Git has long been popular among developers, but attempts to make it work for the enterprise is neither easy nor obvious. The purpose of this article is to explain a few of the more salient challenges and their workarounds identify a pattern that emerges, and outline the shape of a better solution.
File Limitations
The largest challenge Git faces in the enterprise arguably stems from its own limitations and performance problems when dealing with large numbers of files or very large file sizes. Git repositories become so slow and unwieldy as they grow that the largest practical size is broadly recognised as being between 1 – 2 GB of content.
This is precisely what drives the phenomenon known as "Git sprawl," or the tendency to break what really should be one large repository into dozens, hundreds, or even thousands of smaller repos. Managing so many repos is not easy and has unsurprisingly given rise to a variety of tools (e.g., git-annex) to tame such complexity.
But this isn’t the only workaround. Another is to store the larger files outside the repository itself, using a tool like the Git Large File Storage extension. The idea is to store only a small "pointer" file in the actual repository yet retrieve the large data when needed from a completely different system.
Hosting and Security
Another set of challenges centre around hosting so many repositories and protecting their content. Git includes its own daemon for easy hosting, but such hosting is completely open. It requires no authorisation, so anyone on the network can see or do anything. That works nicely for a variety of use cases, but the only thing it’s good for in the enterprise is producing ulcers.
Its limitations stem from the fact that Git concerns itself with only authentication, leaving authorisation to the file system. In other words, Git provides tools that can be used to ensure commits are correctly signed cryptographically by the individuals making them, but it doesn’t offer any options for locking down particular files, folders, branches, etc. via the usual access control lists or other mechanisms.

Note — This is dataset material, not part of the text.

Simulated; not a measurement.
{"formula": "Ti5FeNi4", "space_group": "P4/mmm", "property": "magnetic ground state among collinear orders", "method": {"name": "r²SCAN", "program": "dft", "known_error": "On metals of V to Ni other than oxides and halides in our tests, it told rightly whether a magnet has a net moment or is an antiferromagnet in 82 of 96, made strong magnets' net moments 14% too large on average, and gave moments to 13 of 22 that have no magnetic order. Its competing phases and elements may have used any of our builds. Put on one zero, their energies agreed within 0.13 meV per atom in nine of ten, but about one magnetic run in fifty ended in another state."}, "notes": ["The moments are spins alone, and a site's is that within a sphere whose radius is about 0.4 of its atom's shortest bond.", "A label such as Ti2 counts that element's sites, in the structure's order.", "r²SCAN puts the magnetic metals Cr, Fe and Co too low in energy beside many of their compounds, so one that has been made can seem unstable, most of all where that element is among its competing phases.", "Plain r²SCAN's moments in the antiferromagnetic metals that we tested were about right where the measured ones are large, but 1 to 2 μB too high where those are about 2 μB or less. Plain r²SCAN also gives moments, small or large, to many metals that have no magnetic order."], "caution": "Some of these results are doubtful; see the notes after them.", "values": {"magnetic_order": "antiferromagnetic", "kind_of_order_is_decided_in_this_method": false, "net_moment_μB_per_formula_unit": 0.0, "site_moments_μB": {"Ti2": [0.57, -0.57], "Ti3": [0.31, -0.31], "Fe": [1.12, -1.12], "Ni1": [0.05, -0.05], "Ni2": [0.07, -0.07]}, "list_of_orders": [{"order": "the ground state's order (spins opposed in none of the Ti2–Ti2 pairs at 2.92 Å, all of the Fe–Ti2 pairs at 5.08 Å and all of the Ti2–Ti2 pairs at 6.32 Å)", "energy_meV_per_magnetic_atom": -9.0}, {"order": "spins opposed in none of the Ti2–Ti2 pairs at 2.92 Å, none of the Fe–Ti2 pairs at 5.08 Å and all of the Ti2–Ti2 pairs at 6.32 Å", "energy_meV_per_magnetic_atom": -7.4}, {"order": "spins opposed in none of the Ti2–Ti2 pairs at 2.92 Å, all of the Fe–Ti2 pairs at 5.08 Å and none of the Ti2–Ti2 pairs at 6.32 Å", "energy_meV_per_magnetic_atom": -5.0}, {"order": "parallel spins", "energy_meV_per_magnetic_atom": 0}]}, "structure": {"cell": {"a": 2.926, "c": 15.609}, "sites": [["Ti", "1a", 0, 0, 0], ["Ti", "2g", 0, 0, 0.2023], ["Ti", "2g", 0, 0, 0.4048], ["Fe", "1d", 0.5, 0.5, 0.5], ["Ni", "2h", 0.5, 0.5, 0.0904], ["Ni", "2h", 0.5, 0.5, 0.3123]], "relaxed_in": "r²SCAN", "starting_structure": "a calculated one from the Alexandria database"}, "ground_state": {"method": "r²SCAN", "program": "dft", "energy_above_hull_meV_per_atom": 49}, "notes_on_the_results": {"notes": ["By their coarse meshes of k-points, the list's energies can be several meV off.", "The magnetic order is undecided, since the lowest states are too close to rank with confidence. One of them has a net moment of 1.7 μB per formula unit, and the values are for another. Spins are parallel out to 4.14 Å, and opposed in all of the Fe–Ti2 pairs at 5.09 Å and in none of the Fe–Fe pairs at 5.85 Å. That leaves out the Ti atoms with smaller moments. The spins form alternating (001) layers, 4.7 to 6.3 Å apart.", "This is the lowest state found from 16 collinear starts. The list's distances and energies, per magnetic atom, are from rougher runs with fewer k-points, on the structure relaxed from parallel spins. With the two compared states relaxed and with the full k-points, this state lies 4.2 meV per magnetic atom below parallel spins. The list leaves out further states, from −4.7 up. The atoms that count as magnetic here are 2/5 of the Ti and all of the Fe."]}}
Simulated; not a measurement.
{"formula": "CrRu3P2", "space_group": "Pmc2_1", "property": "Bader charges", "method": {"name": "r²SCAN, with Bader's analysis of the density", "program": "our DFT code", "known_error": "In our tests on over 100 crystals, our DFT code's and VASP's mean charges of an element differed by 0.01 e in the median, and by about 0.3 e at most, in perchlorates, where our DFT code's match a calculation with all the electrons."}, "notes": ["Sites are numbered by element in the order of the structure's list, and are given only where an element's atoms differ by 0.05 e or more.", "A Bader charge is not an oxidation state: in a salt it's usually smaller, and in an alloy it also counts how the atoms share the space.", "Our own script averages the atoms' charges, and gives any maximum of the density on a bond between two like atoms of a non-metal or metalloid to those atoms.", "Electrons between the atoms, as in an electride, count as an atom's unless the density has a maximum there.", "The remaining notes are on the crystal's structure and ground state.", "r²SCAN puts the magnetic metals Cr, Fe and Co too low in energy beside many of their compounds, so one that has been made can seem unstable, most of all where that element is among its competing phases.", "r²SCAN can give a metal moments that are too large, or that the real one lacks, and can choose the wrong order."], "values": {"mean_charges_e": {"Cr": 1.03, "Ru": -0.07, "P": -0.41}, "charges_of_unlike_sites_e": {"Ru1": -0.12, "Ru2": -0.21, "Ru3": 0.12, "P1": -0.33, "P2": -0.49}, "mean_basin_volumes_Å3": {"Cr": 10.2, "Ru": 14.4, "P": 12.9}}, "structure": {"cell": {"a": 3.787, "b": 6.828, "c": 6.117}, "sites": [["Cr", "2a", 0, 0.0828, 0], ["Ru", "2a", 0, 0.3178, 0.3862], ["Ru", "2b", 0.5, 0.1855, 0.6808], ["Ru", "2b", 0.5, 0.4066, 0.0608], ["P", "2a", 0, 0.373, 0.7596], ["P", "2b", 0.5, 0.1338, 0.2955]], "relaxed_in": "r²SCAN", "starting_structure": "a calculated one from the Alexandria database"}, "ground_state": {"method": "r²SCAN", "program": "our DFT code", "energy_above_hull_meV_per_atom": 23, "magnetic_order": "antiferromagnetic"}, "run_times": {"this_property": ["Our DFT code, r²SCAN single point with Bader charges (12 atoms, 540 k-points, spin-polarised): 1.8 min on 16 vCPUs (AMD EPYC)."]}}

These needs explain the explosion of third-party hosting tools and services such as GitHub, GitLab, Atlassian Stash, etc.—all of which involve trade-offs. Free hosting in the cloud usually means limited space or privacy. Free local hosting behind your own firewall usually means limited features and IT headaches. As with so many things in life, you get what you pay for, but even the paid offerings can’t magically dispel the limitations of the underlying tool.
A Pattern Emerges
These are only some of the challenges facing Git adoption in the enterprise, but they’re enough to establish a pattern, one that is overlooked surprisingly often. Each limitation of Git makes burdening the enterprise with the "weight" of a corresponding workaround unavoidable.
So it doesn’t take long before that metaphorical weight meets or exceeds that of the original problems a version control system (VCS) was supposed to solve. Storing many files or large files means you need to split your repos, or perhaps host the large files externally. The need for secure hosting means you need to embrace a third-party solution or build your own. These needs—as well as those for more granular access control, synchronisation, scalability, high availability, disaster recovery, etc.—all add more extensions, tools, and processes to the picture in very short order.

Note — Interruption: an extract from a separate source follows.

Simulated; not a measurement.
{"material": "amorphous Si₃₆Ge₂₈Te₃₆", "family": "selector and phase-change alloys", "design": {"base": "Te", "second": "Si", "second_percent": 36, "third": "Ge", "third_percent": 28, "fourth": null, "fourth_percent": 0}, "nominal_atomic_percent": {"Ge": 28.0, "Si": 36.0, "Te": 36.0}, "method": "One cell of this glass, which learned potentials quenched from the melt and DFT then relaxed. One cell's values scatter about the glass's. The melts were cooled under a load, which was chosen to bring six trial glasses near their measured densities. So fast a quench leaves more disorder than a real glass has, and the composition may really crystallise or unmix. VASP then calculated the cells in r²SCAN+rVV10 at one k-point, without spin. A cell counts as relaxed if no force is over 0.15 eV/Å. A learned potential proposes how the ions follow a strain or a field, and directions in which it slides are pinned. That can leave one cell's modulus a fifth too high. The moduli are Voigt's averages, an upper bound. Neighbours are counted within 0.4 Å of the sum of their covalent radii but not across four-membered rings, and their means are over the atoms. The mean bond length averages each kind of bond's median. The formation energy is from the elements' crystals and molecules, whose runs had their own cutoff and k-meshes, with no correction. The electrons' responses are plain r²SCAN's. The spectrum is of independent electrons on a finer mesh, with the empty bands raised by HSE06's shift. Tauc's line is fitted where α is 100,000 to 400,000 per cm. The index is at 1550 nm, from that spectrum alone. The index leaves out the defects' absorption, below the Tauc gap or under 0.25 eV in r²SCAN. A nearly gapless cell's index can be a fifth from the others'.", "check_against_measurements": {"summary": "Against measurements on chalcogenide films and glasses, this method's mean error, and its root-mean-square error in a change, were: density 3% low and 4% (32 cases, and 1 with no value); Young's modulus 14% low and 20% (32 cases); index 7% high and 11% (18 cases); dielectric constant κ 4% high and 24% (8 cases, and 2 with no value); Tauc gap 22% low and 29% (27 cases). Over amorphous materials of all sorts, they were 1% high and 2% for 50 bond lengths, and 1% high and 13% for 53 coordination numbers. Between like materials the Tauc gap did no better than predicting no change. There were too few cases to judge dielectric constant κ. No formation energy or thermal conductivity was compared.", "properties": {"density": {"bar": "met", "least_change_taken_as_resolved": "10%"}, "Young's modulus": {"bar": "missed, with an error in a change of 20%, against a bar of 13% and 44% for predicting no change", "least_change_taken_as_resolved": "22%"}, "refractive index": {"bar": "missed, with an error in a change of 11%, against a bar of 3.5% and 22% for predicting no change", "least_change_taken_as_resolved": "13%"}, "mean bond length": {"bar": "missed, with an error in a change of 2.7% among films, against a bar of 2% and 22% for predicting no change", "least_change_taken_as_resolved": "4%"}, "mean coordination number": {"bar": "missed, with an error in a change of 13% (15% among films), against a bar of 10% and 69% for predicting no change", "least_change_taken_as_resolved": "17%"}}, "failed": {"Tauc gap, between like materials": "an error in a change of 29%, against a bar of 9% and 24% for predicting no change"}}, "atoms_in_the_cell": {"Ge": 28, "Si": 36, "Te": 36}, "density_g_per_cm3": 4.412, "youngs_modulus_gpa": 37.482, "mean_coordination": 3.28, "mean_bond_length_angstrom": 2.5, "formation_energy_ev_per_atom": 0.102, "bulk_modulus_gpa": 26.692, "shear_modulus_gpa": 14.804, "failures": [], "structure_from_the_learned_potential": {"cubic_cell_side_angstrom": 14.263, "positions_angstrom": {"Ge": [[7.402, 0.823, 7.961], [0.606, 5.188, 3.488], [2.527, 8.347, 5.471], [0.966, 11.864, 6.517], [11.673, 11.463, 6.584], [0.679, 7.509, 4.175], [11.331, 11.797, 13.562], [10.285, 13.625, 10.228], [10.269, 6.343, 7.035], [5.876, 9.001, 3.388], [0.516, 0.107, 3.487], [6.915, 14.047, 10.372], [10.701, 8.019, 11.321], [10.238, 9.496, 9.369], [11.852, 2.629, 1.461], [8.432, 4.585, 6.703], [1.312, 2.653, 0.899], [9.214, 2.559, 12.386], [1.837, 6.418, 9.428], [9.105, 0.064, 6.214], [13.589, 8.417, 7.54], [11.047, 1.418, 8.837], [12.62, 0.561, 4.512], [2.167, 1.839, 3.086], [10.675, 9.396, 13.418], [8.324, 10.107, 6.073], [4.462, 11.351, 12.431], [5.864, 10.332, 5.645]], "Si": [[11.375, 6.531, 4.874], [12.33, 10.178, 8.516], [5.176, 8.904, 7.516], [13.749, 10.81, 2.912], [8.803, 0.145, 11.921], [10.267, 7.419, 2.939], [5.525, 0.209, 4.737], [12.464, 6.411, 8.223], [4.283, 7.077, 6.434], [3.791, 12.979, 1.78], [2.349, 5.89, 13.886], [12.111, 12.915, 11.579], [3.274, 2.409, 13.853], [2.799, 0.431, 12.798], [0.641, 4.928, 1.064], [0.08, 13.784, 1.207], [5.739, 6.441, 13.538], [1.463, 9.524, 7.263], [0.993, 12.161, 4.152], [3.186, 4.231, 12.448], [9.261, 11.674, 9.251], [4.31, 0.792, 2.746], [9.026, 8.355, 7.628], [12.094, 10.242, 4.509], [12.835, 4.664, 4.722], [12.936, 8.216, 5.241], [13.104, 0.733, 12.286], [7.995, 6.945, 13.968], [11.688, 2.762, 3.966], [4.547, 12.451, 5.475], [3.457, 9.451, 3.559], [9.396, 12.042, 6.943], [13.587, 1.432, 0.247], [3.214, 11.742, 3.672], [12.7, 12.182, 1.32], [2.107, 13.168, 0.186]], "Te": [[7.768, 13.732, 3.96], [4.226, 6.263, 1.275], [12.782, 6.493, 10.764], [13.628, 4.386, 7.18], [8.58, 5.867, 1.934], [5.458, 1.962, 6.571], [2.953, 13.35, 7.239], [8.718, 2.926, 8.913], [4.965, 8.486, 12.219], [13.751, 11.409, 10.241], [5.678, 11.981, 0.516], [6.959, 7.761, 8.954], [5.617, 4.601, 11.826], [12.444, 4.993, 0.475], [11.756, 2.632, 11.262], [8.946, 12.822, 13.932], [9.271, 3.181, 4.531], [11.931, 8.381, 1.23], [2.514, 3.862, 4.651], [9.16, 5.983, 11.941], [3.269, 9.734, 9.035], [2.279, 7.728, 12.03], [9.431, 2.222, 0.754], [1.01, 0.526, 11.014], [5.417, 2.227, 0.948], [1.505, 4.008, 10.625], [8.113, 9.457, 13.905], [9.594, 9.842, 3.675], [1.247, 8.966, 2.031], [1.873, 11.033, 13.241], [3.834, 5.268, 8.079], [13.131, 13.624, 6.949], [6.035, 6.625, 4.709], [11.109, 13.302, 3.001], [6.838, 11.483, 9.884], [4.284, 13.924, 10.881]]}}, "structure_relaxed_by_dft": {"cubic_cell_side_angstrom": 14.219, "positions_angstrom": {"Ge": [[7.283, 0.846, 7.986], [0.585, 5.194, 3.435], [2.525, 8.327, 5.445], [0.971, 11.855, 6.517], [11.645, 11.496, 6.575], [0.654, 7.502, 4.184], [11.278, 11.775, 13.545], [10.234, 13.624, 10.223], [10.24, 6.331, 7.048], [5.883, 8.932, 3.345], [0.56, 0.081, 3.475], [6.839, 14.025, 10.364], [10.697, 8.059, 11.279], [10.221, 9.523, 9.327], [11.814, 2.57, 1.47], [8.431, 4.589, 6.686], [1.289, 2.639, 0.906], [9.104, 2.637, 12.388], [1.798, 6.356, 9.322], [9.042, 0.146, 6.297], [13.564, 8.417, 7.552], [11.004, 1.455, 8.825], [12.626, 0.564, 4.478], [2.175, 1.852, 3.08], [10.655, 9.374, 13.414], [8.309, 10.104, 6.043], [4.486, 11.248, 12.375], [5.882, 10.296, 5.605]], "Si": [[11.329, 6.503, 4.88], [12.324, 10.212, 8.5], [5.19, 8.905, 7.475], [13.708, 10.766, 2.928], [8.727, 0.204, 11.903], [10.235, 7.387, 2.927], [5.513, 0.241, 4.714], [12.448, 6.403, 8.214], [4.286, 7.066, 6.431], [3.791, 12.945, 1.788], [2.353, 5.838, 13.796], [12.081, 12.877, 11.56], [3.263, 2.35, 13.82], [2.748, 0.382, 12.782], [0.616, 4.919, 1.01], [0.091, 13.702, 1.205], [5.739, 6.301, 13.456], [1.476, 9.512, 7.232], [1.019, 12.096, 4.156], [3.139, 4.14, 12.385], [9.222, 11.676, 9.222], [4.31, 0.814, 2.712], [9.003, 8.358, 7.606], [12.037, 10.222, 4.513], [12.782, 4.659, 4.7], [12.871, 8.2, 5.258], [13.029, 0.752, 12.261], [7.993, 6.835, 13.895], [11.652, 2.748, 3.963], [4.57, 12.427, 5.459], [3.461, 9.409, 3.509], [9.359, 12.055, 6.925], [13.543, 1.392, 0.256], [3.237, 11.698, 3.671], [12.642, 12.132, 1.359], [2.098, 13.067, 0.205]], "Te": [[7.783, 13.763, 3.966], [4.212, 6.192, 1.253], [12.777, 6.485, 10.762], [13.682, 4.43, 7.122], [8.582, 5.776, 1.939], [5.4, 2.011, 6.524], [2.943, 13.385, 7.171], [8.664, 2.967, 8.896], [4.974, 8.34, 12.106], [13.744, 11.325, 10.299], [5.664, 11.923, 0.518], [6.948, 7.748, 8.939], [5.595, 4.404, 11.778], [12.392, 4.913, 0.378], [11.686, 2.69, 11.274], [8.874, 12.788, 13.902], [9.233, 3.153, 4.502], [11.949, 8.277, 1.238], [2.464, 3.865, 4.668], [9.139, 6.017, 11.785], [3.272, 9.817, 8.979], [2.26, 7.646, 11.855], [9.352, 2.167, 0.819], [0.984, 0.566, 10.996], [5.445, 2.239, 0.922], [1.422, 3.979, 10.58], [8.09, 9.358, 13.899], [9.568, 9.847, 3.63], [1.23, 8.936, 2.021], [1.926, 10.9, 13.268], [3.895, 5.254, 8.092], [13.126, 13.654, 6.954], [6.013, 6.549, 4.692], [11.049, 13.319, 2.962], [6.787, 11.466, 9.773], [4.202, 13.825, 10.855]]}}, "run_times": ["melt and quench on a learned NEP in LAMMPS, and an anneal on PET-MAD-S 1.6, 6 runs (100 atoms): 758 to 1,044 s each on 4 vCPUs (AMD EPYC, Intel Xeon).", "r²SCAN+rVV10 relaxation in VASP, 6 runs (100 atoms): 203 to 1,253 s each on 16 vCPUs (AMD EPYC, Intel Xeon).", "r²SCAN response to a field in VASP, 4 runs (100 atoms): 1,338 to 3,678 s each on 16 vCPUs (AMD EPYC, Intel Xeon).", "r²SCAN+rVV10 force constants in VASP, 4 runs (100 atoms): 318 to 636 s each on 16 vCPUs (AMD EPYC, Intel Xeon).", "r²SCAN+rVV10 elastic constants in VASP, 6 runs (100 atoms): 585 to 1,169 s each on 16 vCPUs (AMD EPYC, Intel Xeon).", "HSE06 levels in VASP, 4 runs (100 atoms): 122 to 174 s each on 16 vCPUs (AMD EPYC, Intel Xeon).", "r²SCAN optical spectrum in VASP, 4 runs (100 atoms): 281 to 521 s each on 16 vCPUs (AMD EPYC, Intel Xeon)."]}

The result is effectively another kind of Git sprawl, what we might call "IT sprawl," forcing IT departments who embrace Git to learn, adopt, and support a broad variety of elements from its larger ecosystem as well. This increases complexity significantly and only ramps up the learning curve for a tool not praised for its simplicity.
A Prettier Picture
Modern product development requires us to store, revision, secure, and synchronise content across teams. Any VCS whose limitations require you to store content outside it, divide content artificially, and/or augment the system with a large number of other tools and processes misses the mark for the enterprise.
The shape of a better solution should already be pretty clear. It should let you store any number of files of any size and type. It should easily revision that content and synchronise it across multiple teams, no matter where they’re located. It should be flexible in its hosting configuration yet preferably offer the benefits of centralised administration, making it easy to define groups, users, and their permissions with fine-grained access control. In addition, it should, of course, be open and flexible enough to adapt to different workflows, getting out of the way as much as possible and letting artists, designers, programmers, and other contributors develop content using their favourite tools.

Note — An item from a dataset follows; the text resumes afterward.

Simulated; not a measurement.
{"material": "NbZn₃ on 6H-SiC(000-1)", "family": "contacts to silicon carbide", "design": {"semiconductor": "6H-SiC", "face": "(000-1)", "contact": "NbZn3"}, "name": "NbZn₃ on 6H-SiC(000-1)", "semiconductor": "6H-SiC", "semiconductor_face": "(000-1)", "contact": "NbZn3", "contact_structure": "relaxed from COD 2310977", "contact_space_group": "Pm-3m", "spin": "none, so any magnetic order is left out", "terminating_element": null, "segregated_element": null, "method": "Periodic cells of alternating semiconductor and contact, each with two interfaces and its own orientation of the contact, which takes the strain. The learned potential PET-MAD chose each cell's endings and arrangement. Our DFT code then relaxed all but the semiconductor's middle in r²SCAN (PAW, 480 eV). A barrier joins r²SCAN's Fermi level to the bulk's HSE06 band edges through the electrostatic potential in that middle, with spin–orbit coupling in the valence edge. It is the named face's, and the interface energy is the mean of that face's and the opposite one's. The interface energy is against the bulk semiconductor and the strained contact, whose strain energy is the learned potential's, at the chemical potentials given, which are in the middle of any range that is left free, and against the pure element for any added atoms. That with no reservoir has each cell at the potentials that favour it least, of those that the two crystals allow. A relaxation has settled once its forces are under 0.12 eV/Å and the next step promises under 0.03 eV, or once they are under 0.35 eV/Å and two steps have gained under 0.03 eV.", "check_against_measurements": {"summary": "This method failed its comparison with measurements on such contacts. Against 8 published barriers of cleanly laid or reacted contacts on bare 6H-SiC, it was 0.39 eV off (root mean square), and 0.18 eV too high on average. Seven more, on oxygen-covered 3C-SiC, were 0.71 eV too low. Over all 15, the difference between two contacts was 0.51 eV off, which is worse than the 0.41 eV of predicting none, and had the right sign in only 12 of 23 pairs that differ by 0.2 eV or more. Most compounds, and interface energies, are unchecked. The calculated gaps are 0.11 to 0.14 eV under the measured ones in Hara's thesis (Kyoto University). So these values are this method's, and aren't known to be a real contact's.", "properties": {}}, "notes": ["on this polar face the barrier is rough, as the potential's slope in the semiconductor's middle is followed in a straight line to the face", "every interface is clean and at 0 K; the search lets the outer 3 to 4 Å of each crystal mix, which for a reactive metal can take up most or all of the contact, as that may be only 11 Å thick", "the search is short and can miss the lowest arrangement, and the barriers have no image lowering or band bending", "the k-mesh is shifted to leave out the zone's centre, so states at a band's very edge aren't sampled; a negative barrier means that the Fermi level lies in the band, and its size is rough", "VASP supplied the band edges' small steps from the k-mesh to the true extrema, and the spin–orbit shift", "the search could add or remove outer atoms, so the element that meets the contact needn't be the one that usually ends this face"], "caution": "Some of these results are doubtful; see the notes after them.", "electron_barrier_eV": 1.65, "hole_barrier_eV": 1.26, "hse06_band_gap_eV": 2.91, "interface_energy_J_per_m2": 1.69, "interface_energy_with_no_reservoir_J_per_m2": 2.0, "values_are": "means over the cells", "cells_without_a_result": 0, "barrier_standard_error_eV": 0.66, "barrier_standard_error_is": "from these cells' scatter", "chemical_potentials_against_the_elements_eV": {"Si": -0.36, "C": -0.36, "Nb": -0.41, "Zn": -0.14}, "cells": [{"contact_face": "(100)", "contact_strains_percent": [0.4, -3.4], "area_angstrom2": 73.8, "formula": "C72Nb19Si81Zn51", "electron_barrier_eV": 0.82, "hole_barrier_eV": 2.09, "interface_energy_J_per_m2": 1.64, "rough_electron_barrier_at_the_opposite_face_eV": 0.88, "k_mesh": [6, 2, 1], "largest_force_eV_per_angstrom": 0.045, "relaxation_settled": true, "thickest_mixed_layer_angstrom": 0.0, "contact_atoms": 70, "contact_atoms_over_3.6_angstrom_from_the_semiconductors": 50, "structure_from_the_learned_potential": {"lattice_angstrom": [[4.615, 2.664, 0.0], [-9.23, 10.658, 0.0], [-0.596, 0.186, 36.028]], "species": ["Zn", "Zn", "Zn", "Zn", "Zn", "Zn", "Zn", "Zn", "Zn", "Zn", "Zn", "Zn", "Zn", "Zn", "Zn", "Zn", "Nb", "Nb", "Nb", "Nb", "Si", "Si", "Si", "Si", "Si", "Si", "Si", "Si", "Si", "C", "C", "C", "C", "C", "C", "C", "C", "C", "Si", "Si", "Si", "Si", "Si", "Si", "Si", "Si", "Si", "C", "C", "C", "C", "C", "C", "C", "C", "C", "Si", "Si", "Si", "Si", "Si", "Si", "Si", "Si", "Si", "C", "C", "C", "C", "C", "C", "C", "C", "C", "Si", "Si", "Si", "Si", "Si", "Si", "Si", "Si", "Si", "C", "C", "C", "C", "C", "C", "C", "C", "C", "Si", "Si", "Si", "Si", "Si", "Si", "Si", "Si", "Si", "C", "C", "C", "C", "C", "C", "C", "C", "C", "Si", "Si", "Si", "Si", "Si", "Si", "Si", "Si", "Si", "C", "C", "C", "C", "C", "C", "C", "C", "C", "Si", "Si", "Si", "Si", "Si", "Si", "Si", "Si", "Si", "C", "C", "C", "C", "C", "C", "C", "C", "C", "Si", "Si", "Si", "Si", "Si", "Si", "Si", "Si", "Si", "C", "C", "C", "C", "C", "C", "C", "C", "C", "Si", "Si", "Si", "Si", "Si", "Si", "Si", "Si", "Si", "Nb", "Nb", "Nb", "Nb", "Zn", "Nb", "Zn", "Zn", "Zn", "Zn", "Zn", "Zn", "Zn", "Zn", "Zn", "Zn", "Zn", "Zn", "Zn", "Zn", "Zn", "Zn", "Zn", "Zn", "Zn", "Nb", "Nb", "Nb", "Nb", "Nb", "Zn", "Zn", "Zn", "Zn", "Zn", "Zn", "Zn", "Zn", "Zn", "Zn", "Zn", "Zn", "Zn", "Zn", "Zn", "Nb", "Nb", "Nb", "Nb", "Nb"], "cartesian_positions_angstrom": [[-0.599, 7.295, -14.524], [-0.131, 1.159, -14.523], [2.147, 2.489, -14.508], [-2.922, 5.942, -14.508], [-5.806, 10.746, -14.517], [-4.368,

By itself, Git traces only a small portion of that shape’s outline. Adding multiple extensions and tools brings more of it into focus. But for the enterprise, there comes a point where the workarounds -- with their additional demands, complexity, and limitations – begin to cause as many problems as they solve. This is the point where you realise you needed an enterprise solution all along.
A Better Solution
In contrast, Perforce Helix meets enterprise needs without forcing you to embrace a host of unsupported extensions or burn precious development cycles on home-brewed tools to fill gaps. Quite the contrary, it completes the picture we’ve been framing right out of the box from a single vendor renowned for great support, all available via native Git and the full ecosystem of Git tools developers know and love.
For example, Helix can handle any number of digital assets in addition to source code, any type of data stored in files of any size. Helix supports tens of thousands of concurrent users pushing millions of transactions each day. And with its federated architecture, clustering, and high-availability options, it can automatically synchronise all that content to remote teams located around the world and keep users working even when hardware is down. This is possible only because the Helix Versioning Engine has had decades of careful development and tuning, all aimed at maximum scalability, performance, and reliability.
What’s more, Helix isn’t just a great Git solution for developers; it’s a much broader platform for all the stakeholders in the enterprise. It offers its own native distributed version control system (DVCS) features, granular security right down to the file-level, locking features for digital assets that can’t be merged, collaboration and review, analytics and insight into the complete production pipeline, and more. The Helix Threat Detection component even leverages advanced behavioural analytics to detect, categorise, assess, and report potential risks to your IP before it walks out the door.
Conclusion
Choosing the right VCS is all about empowering your teams to build better products faster and more cheaply. Git may be free, but making Git work for the enterprise isn’t free, particularly in terms of the hidden costs associated with lost productivity, the complexity and burdens of various workarounds, and climbing the learning curves for it and its tools/extensions. Organisations should consider all the relevant factors before making a final decision. In short, if your VCS doesn’t easily and intrinsically address all the reasons why it’s needed, then it’s clearly not an ideal solution. You should look elsewhere.